Episodic activities of supermassive black holes at redshift $z\le 2$: driven by mergers?

TL;DR

This study models quasar luminosity functions to investigate how galaxy mergers influence supermassive black hole activity over cosmic time, revealing a shift from major to minor mergers as the primary trigger from high to low redshift.

Contribution

It introduces a model linking galaxy merger rates and quasar luminosity functions, showing the evolving role of major and minor mergers in SMBH activity across redshifts.

Findings

Major merger fraction decreases from 0.2 at z~2 to near zero at z~0.

SMBH spins are maximized after major mergers at high redshift.

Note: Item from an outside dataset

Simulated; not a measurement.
{"formula": "Li2B6O9F2", "space_group": "Cc", "property": "electric field gradients and quadrupole couplings", "method": {"name": "r²SCAN", "program": "dft", "known_error": "In our tests on 74 crystals, 83 quadrupole couplings of various elements lay typically 10% from the measured ones, and within 25% four times in five, though small ones can be far off."}, "notes": ["The gradients are for atoms at rest. Vzz is the tensor's principal value of largest size. A coupling is the size of eQVzz/h, for the isotope's tabulated quadrupole moment Q (Stone, IAEA, INDC(NDS)-0833, 2021). A site's number counts its element's sites in the structure's order.", "The remaining notes are on the crystal's structure and ground state.", "The gap in r²SCAN is typically 20 to 30% too narrow, by our tests."], "caution": "Some of these results are doubtful; see the notes after them.", "values": {"sites": {"Li1": {"Vzz_1e21_V_per_m2": -0.118, "asymmetry": 0.88, "isotope": "7Li", "quadrupole_coupling_size_MHz": 0.114, "highest_NQR_line_MHz": 0.064}, "Li2": {"Vzz_1e21_V_per_m2": 0.087, "asymmetry": 0.75, "isotope": "7Li", "quadrupole_coupling_size_MHz": 0.084, "highest_NQR_line_MHz": 0.046}, "B1": {"Vzz_1e21_V_per_m2": -0.44, "asymmetry": 0.82, "Vzz_axis": "at 83° to its shortest bond (to F)", "isotope": "11B", "quadrupole_coupling_size_MHz": 0.435, "highest_NQR_line_MHz": 0.24}, "B2": {"Vzz_1e21_V_per_m2": -0.25, "asymmetry": 0.95, "Vzz_axis": "at 36° to its shortest bond (to O)", "isotope": "11B", "quadrupole_coupling_size_MHz": 0.247, "highest_NQR_line_MHz": 0.141}, "B3": {"Vzz_1e21_V_per_m2": 2.56, "asymmetry": 0.19, "Vzz_axis": "at 88° to its shortest bond (to O)", "isotope": "11B", "quadrupole_coupling_size_MHz": 2.52, "highest_NQR_line_MHz": 1.27}, "B4": {"Vzz_1e21_V_per_m2": 2.55, "asymmetry": 0.15, "Vzz_axis": "at 89° to its shortest bond (to O)", "isotope": "11B", "quadrupole_coupling_size_MHz": 2.5, "highest_NQR_line_MHz": 1.25}, "B5": {"Vzz_1e21_V_per_m2": 2.44, "asymmetry": 0.35, "Vzz_axis": "at 89° to its shortest bond (to O)", "isotope": "11B", "quadrupole_coupling_size_MHz": 2.4, "highest_NQR_line_MHz": 1.22}, "B6": {"Vzz_1e21_V_per_m2": 2.63, "asymmetry": 0.05, "Vzz_axis": "at 88° to its shortest bond (to O)", "isotope": "11B", "quadrupole_coupling_size_MHz": 2.58, "highest_NQR_line_MHz": 1.29}, "O1": {"Vzz_1e21_V_per_m2": 7.42, "asymmetry": 0.23, "isotope": "17O", "quadrupole_coupling_size_MHz": 4.6, "highest_NQR_line_MHz": 1.36}, "O2": {"Vzz_1e21_V_per_m2": 7.85, "asymmetry": 0.57, "isotope": "17O", "quadrupole_coupling_size_MHz": 4.86, "highest_NQR_line_MHz": 1.38}, "O3": {"Vzz_1e21_V_per_m2": 9.81, "asymmetry": 0.36, "isotope": "17O", "quadrupole_coupling_size_MHz": 6.08, "highest_NQR_line_MHz": 1.78}, "O4": {"Vzz_1e21_V_per_m2": 8.55, "asymmetry": 0.23, "isotope": "17O", "quadrupole_coupling_size_MHz": 5.29, "highest_NQR_line_MHz": 1.57}, "O5": {"Vzz_1e21_V_per_m2": 7.63, "asymmetry": 0.17, "isotope": "17O", "quadrupole_coupling_size_MHz": 4.72, "highest_NQR_line_MHz": 1.41}, "O6": {"Vzz_1e21_V_per_m2": 8.45, "asymmetry": 0.22, "isotope": "17O", "quadrupole_coupling_size_MHz": 5.23, "highest_NQR_line_MHz": 1.55}, "O7": {"Vzz_1e21_V_per_m2": 8.1, "asymmetry": 0.56, "isotope": "17O", "quadrupole_coupling_size_MHz": 5.01, "highest_NQR_line_MHz": 1.43}, "O8": {"Vzz_1e21_V_per_m2": 8.13, "asymmetry": 0.22, "isotope": "17O", "quadrupole_coupling_size_MHz": 5.03, "highest_NQR_line_MHz": 1.49}, "O9": {"Vzz_1e21_V_per_m2": 9.05, "asymmetry": 0.51, "isotope": "17O", "quadrupole_coupling_size_MHz": 5.6, "highest_NQR_line_MHz": 1.61}, "F1": {"Vzz_1e21_V_per_m2": 14.9, "asymmetry": 0.02}, "F2": {"Vzz_1e21_V_per_m2": 14.9, "asymmetry": 0.02}}}, "structure": {"cell": {"a": 4.817, "b": 16.19, "c": 10.027, "beta": 91.91}, "sites": [["Li", "4a", 0, 0.036, 0], ["Li", "4a", 0.0807, 0.2545, 0.17], ["B", "4a", -0.007, 0.0951, 0.707], ["B", "4a", 0.039, 0.3683, 0.6027], ["B", "4a", 0.2295, 0.2573, 0.4608], ["B", "4a", 0.245, 0.4663, 0.765], ["B", "4a", 0.3429, 0.1634, 0.8754], ["B", "4a", 0.4835, 0.148, 0.3419], ["O", "4a", 0.0235, 0.269, 0.3651], ["O", "4a", 0.1549, 0.4178, 0.868], ["O", "4a", 0.1813, 0.153, 0.7664], ["O", "4a", 0.192, 0.4442, 0.6355], ["O", "4a", 0.2514, 0.3057, 0.5701], ["O", "4a", 0.342, 0.1174, 0.9892], ["O", "4a", 0.3822, 0.1636, 0.2157], ["O", "4a", 0.3951, 0.4656, 0.3027], ["O", "4a", 0.4248, 0.1974, 0.4483], ["F", "4a", 0.1241, 0.054, 0.6004], ["F", "4a", 0.2654, 0.3597, 0.1516]], "relaxed_in": "r²SCAN", "starting_structure": "a calculated one from the Materials Project"}, "ground_state": {"method": "r²SCAN", "program": "dft", "energy_above_hull_meV_per_atom": 0, "magnetic_order": "none"}, "notes_on_the_results": {"notes": ["By Löwdin's projections, B3's p orbital along the axis of Vzz holds 0.51 electrons, and the two across it 0.62 each on average; B4's p orbital along the axis of Vzz holds 0.51 electrons, and the two across it 0.61 each on average; B6's p orbital along the axis of Vzz holds 0.49 electrons, and the two across it 0.61 each on average. These counts move charge from anions to cations, so they compare only between sites with like neighbours, and to about 0.03 electron. In our tests an imbalance of under 0.2 electron followed the gradient poorly.", "Where the asymmetry is near 1, Vzz's sign and axis say little."]}, "run_times": {"this_property": ["r²SCAN single point with electric field gradients (38 atoms, 108 k-points): 18 s on 16 vCPUs (AMD EPYC).", "r²SCAN single point (38 atoms, 108 k-points): 24 s on 16 vCPUs (AMD EPYC).", "Together these used 11 vCPU-minutes."]}}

Minor mergers dominate SMBH activity at low redshift.

Abstract

It has been suggested for quite a long time that galaxy mergers trigger activities of supermassive black holes (SMBHs) on the grounds of imaging observations of individual galaxies. To quantitatively examine this hypothesis, we calculate quasar luminosity functions (LFs) by manipulating the observed galaxy LFs ($z\lesssim 2$) and theoretical merger rates from semi-analytical formulations. We find that the model reproduces the observed quasar LFs provided that the mass ratio ($q$) of the secondary galaxy to the newly formed one changes with cosmic time. The results show that the fraction of major mergers decreases from $f_{\rm maj}\sim 0.2$ at $z\sim 2$ to $f_{\rm maj}\to 0$ at $z\sim 0$. As a consequence, the newly formed SMBHs from major mergers at $z\sim 2$ may acquire a maximal spin due to the orbital angular momentum of the merging holes. Subsequently, random accretion led by minor mergers rapidly drives the SMBHs to spin down. Such an evolutionary trend of the SMBH spins is consistent with that radiative efficiency of accreting SMBHs strongly declines with cosmic time, reported by Wang et al. (2009). This suggests that minor mergers are important in triggering activities of SMBHs at low redshift while major mergers may dominate at high redshift.